For readers of the Bible confused by its archaic language, such as its use of the term "stoned" for a form of execution rather than the effects of smoking dope, help is at hand.
One of the world's most widely read Bibles, the New International Version, has been modernised by a team of 15 American and British scholars and is published today.
Gone is the word "aliens", which the academics thought was invariably associated in the minds of the younger generation with extra-terrestrials. It is replaced with "foreigners".
Even the term "saints" is deemed to be too "ecclesiastical" and has been banished, to be replaced with "God's chosen people". The Virgin Mary is no longer "with child"; she is "pregnant".
And, to the dismay of traditionalists, who will suspect a feminist agenda, "inclusive" language has been introduced throughout.

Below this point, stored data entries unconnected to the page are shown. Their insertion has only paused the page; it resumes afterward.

{"formula": "β-silicon nitride", "sg": "#176", "case": "started as P63", "xc": "GGA-PBEsol", "total energy with respect to the P63/m structure [meV/atom]": 0.00}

Calculated properties

1. ordered LaGa₀.₈Al₀.₂ (101) (P4/mmm, No. 123), 3.6 Å thick film: r2SCAN+SOC work function 3.01 eV
2. GdMn2Si2 (I4/mmm), (100) surface, 7.7 Å film: DFT-HSE06 (remark: doubtful) work function 4.11 eV
3. Ga₄Mn₃ (101̄1) (R3̄m, No. 166), 7.1 Å thick film: DFT-HSE06 work function 3.97 eV
4. PdMo₂Hf₃ (010) (Cmmm, No. 65), 6.9 Å thick film: DFT (LDA) work function 4.34 eV
5. NaCl-type plutonium monoantimonide (001), 6.1 Å thick film: mTASK work function 4.19 eV
6. SrCo2Sb2 (I4/mmm), (101) surface, 12.0 Å film: DFT-HSE06 (remark: doubtful) work function 4.94 eV
7. Zr2ZnSi (Amm2), (010) surface, 3.8 Å film: DFT-HSE06 work function 3.69 eV
8. MnTiSb (100) (P4/nmm, No. 129), 8.1 Å thick film: DFT-PBEsol work function 4.05 eV
9. ZrHf₂Sc₃N₆ (010) (C2/m, No. 12), 14.3 Å thick film: r2SCAN+SOC work function 2.58 eV
10. Al₃Cu₂PtZr₃ (101̄0) (P6̄2m, No. 189), 22.7 Å thick film: DFT-r2SCAN work function 3.26 eV
11. NiPdFe₂ (100) (I4/mmm, No. 139), 9.0 Å thick film: DFT-r2SCAN work function 4.49 eV
12. SnZrScC (112̄0) (P6̄m2, No. 187), 8.3 Å thick film: DFT-r2SCAN work function 3.36 eV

Simulation summary

ωB97M-V with measured sublimation enthalpies and rev-vdW-DF2's formation energy of the solid gives the reaction CoCp2(g) + 13/4 Al(C2H5)3(g) → CoAl(s) + 9/4 Al(C2H5)2Cp(g) + 11/8 C2H4(g) + 13/4 C2H6(g) (remark: this method missed its lab check) a reaction enthalpy at 298 K of -3.31 eV.
ωB97M(2) with measured sublimation enthalpies gives the reaction Rh(CH2CHCH2)(CO)2(g) + 17/2 O3(g) → Rh(s) + 5 CO2(g) + 2 H2(g) + 17/2 O2(g) + 1/2 H2O(g) (remark: the same calculation in ωB97M-V missed its lab check) a reaction enthalpy at 298 K of -34.82 eV.
CCSD(T) with measured sublimation enthalpies predicts that the reaction Mo(CH2CHCH2)Cp(CO)2(g) + 3 CH3CH2OH(g) → Mo(s) + 8/3 CH3CHCH2(g) + 3 CH3CHO(g) + 2 CO(g) has a reaction enthalpy at 298 K of 1.83 eV.
ωB97M(2) with measured sublimation enthalpies gives the reaction Ru(chd)(CO)3(g) + 3 O3(g) → Ru(s) + C6H6(g) + 3 CO2(g) + H2(g) + 3 O2(g) (chd: 1,3-cyclohexadiene) (remark: the same calculation in ωB97M-V missed its lab check) a reaction enthalpy at 298 K of -12.27 eV.
CCSD(T) with measured sublimation enthalpies and rev-vdW-DF2's formation energy of the solid predicts that the reaction MoO2Cl2(g) + 5 SiH3Cl(g) → MoSi2(s) + SiCl2(g) + 2 SiO(g) + 5 H2(g) + 5 HCl(g) has a reaction enthalpy at 298 K of 3.55 eV.
ωB97M(2) with measured sublimation enthalpies and rev-vdW-DF2's formation energy of the solid gives the reaction 3 Al(CH3CH(CH2)CH3)3(g) + Ti(N(CH3)2)3Cp(g) → Al3Ti(s) + 9 CH3C(CH2)CH3(g) + 3 CH3NCH2(g) + 5/2 C2H4(g) + 7/2 H2(g) (remark: the same calculation in ωB97M-V missed its lab check) a reaction enthalpy at 298 K of 9.95 eV.
ωB97M-V with measured sublimation enthalpies gives the reaction IrCp(CO)2(g) + 1/2 CH3CH(CH3)OH(g) → Ir(s) + CpH(g) + 1/2 CH3C(CH2)OH(g) + 2 CO(g) (remark: this method missed its lab check) a reaction enthalpy at 298 K of 1.26 eV.
CCSD(T) with measured sublimation enthalpies and rev-vdW-DF2's formation energy of the solid gives the reaction 3 MoBr4(g) + SiCl4(g) + 8 H2(g) → Mo3Si(s) + 12 HBr(g) + 4 HCl(g) a reaction enthalpy at 298 K of 1.11 eV.
ωB97M(2) with measured sublimation enthalpies and rev-vdW-DF2's formation energy of the solid gives the reaction Co(acac)3(g) + 2 SiH2I2(g) → CoSi2(s) + 2 CH3CCH(g) + 3 CH2CO(g) + 3 CO(g) + 7/2 H2(g) + 4 HI(g) (acac: acetylacetonate) (remark: the same calculation in ωB97M-V missed its lab check) a reaction enthalpy at 298 K of 12.51 eV.
ωB97M-V with measured sublimation enthalpies and rev-vdW-DF2's formation energy of the solid predicts that the reaction Cu(hfac)2(g) + 2 [AlCl3]2(g) + 4 H2(g) → CuAl2(s) + 2 Al(hfac)Cl2(g) + 8 HCl(g) (hfac: hexafluoroacetylacetonate) (remark: this method missed its lab check) has a reaction enthalpy at 298 K of 5.66 eV.
CCSD(T) with measured sublimation enthalpies and rev-vdW-DF2's formation energy of the solid gives the reaction Ti(N(CH3)2)4(g) + Al(C2H5)3(g) → TiAl(s) + 2 HN(CH3)2(g) + 2 CH3NCH2(g) + 3 C2H4(g) + 3/2 H2(g) a reaction enthalpy at 298 K of 5.39 eV.
CCSD(T) with measured sublimation enthalpies and rev-vdW-DF2's formation energy of the solid gives the reaction Ni(Me-amd)2(g) + Si2H6(g) → NiSi2(s) + HMe-amd(g) + CH3NCCH2(g) + CH2NH(g) + 3 H2(g) (HMe-amd: N,N'-dimethylacetamidine, Me-amd: N,N'-dimethylacetamidinate) a reaction enthalpy at 298 K of 0.06 eV.
ωB97M-V with measured sublimation enthalpies and rev-vdW-DF2's formation energy of the solid gives the reaction NbF5(g) + 13/4 SiH4(g) → NbSi2(s) + 5/4 SiF4(g) + 13/2 H2(g) (remark: this method missed its lab check) a reaction enthalpy at 298 K of -4.86 eV.
ωB97M(2) with measured sublimation enthalpies and rev-vdW-DF2's formation energy of the solid gives the reaction Ti(N(CH3)2)3Cp(g) + 2/3 Si3H8(g) → TiSi2(s) + 3 CH3NCH2(g) + 5/2 C2H4(g) + 5/3 H2(g) (remark: the same calculation in ωB97M-V missed its lab check) a reaction enthalpy at 298 K of 3.09 eV.
ωB97M-V with measured sublimation enthalpies and rev-vdW-DF2's formation energy of the solid gives the reaction Sc(MeCp)3(g) + 3 Al(CH3CH(CH2)CH3)3(g) → Al3Sc(s) + 3 cyclo[C(CH2)CHCHCHCH](g) + 9 CH3C(CH2)CH3(g) + 6 H2(g) (remark: this method missed its lab check) a reaction enthalpy at 298 K of 11.63 eV.
ωB97M(2) with measured sublimation enthalpies and rev-vdW-DF2's formation energy of the solid predicts that the reaction 3 RhCp(CO)2(g) + 8 SiH3Cl(g) → Rh3Si4(s) + 3 CpH(g) + 4 SiCl2(g) + 6 CO(g) + 21/2 H2(g) (remark: the same calculation in ωB97M-V missed its lab check) has a reaction enthalpy at 298 K of 3.29 eV.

Where the original read: "When God created Man, he made him in the likeness of God"; the new version says: "When God created human beings, he made them in the likeness of God."
For those unfamiliar with the punishments meted out in Biblical times to blasphemers and adulterers, the new version is also helpful, changing "Naboth has been stoned and is dead" to "Naboth has been stoned to death".
More than 45,000 changes - about seven per cent of the text - have been made. Even the title has been changed to Today's New International Version.
The new version has already caused a stir in the United States, however. Paige Patterson, a former president of the Southern Baptist Convention, said that the translators had gone beyond trying to clarify meaning.
"They have an agenda - to attempt to force egalitarian and even feminist perspectives on readers in the name of translation," he said.
But the scholars who worked on the book rejected the charges, saying that their changes were a fair reflection of the original Greek or Hebrew texts or updated colloquial English words.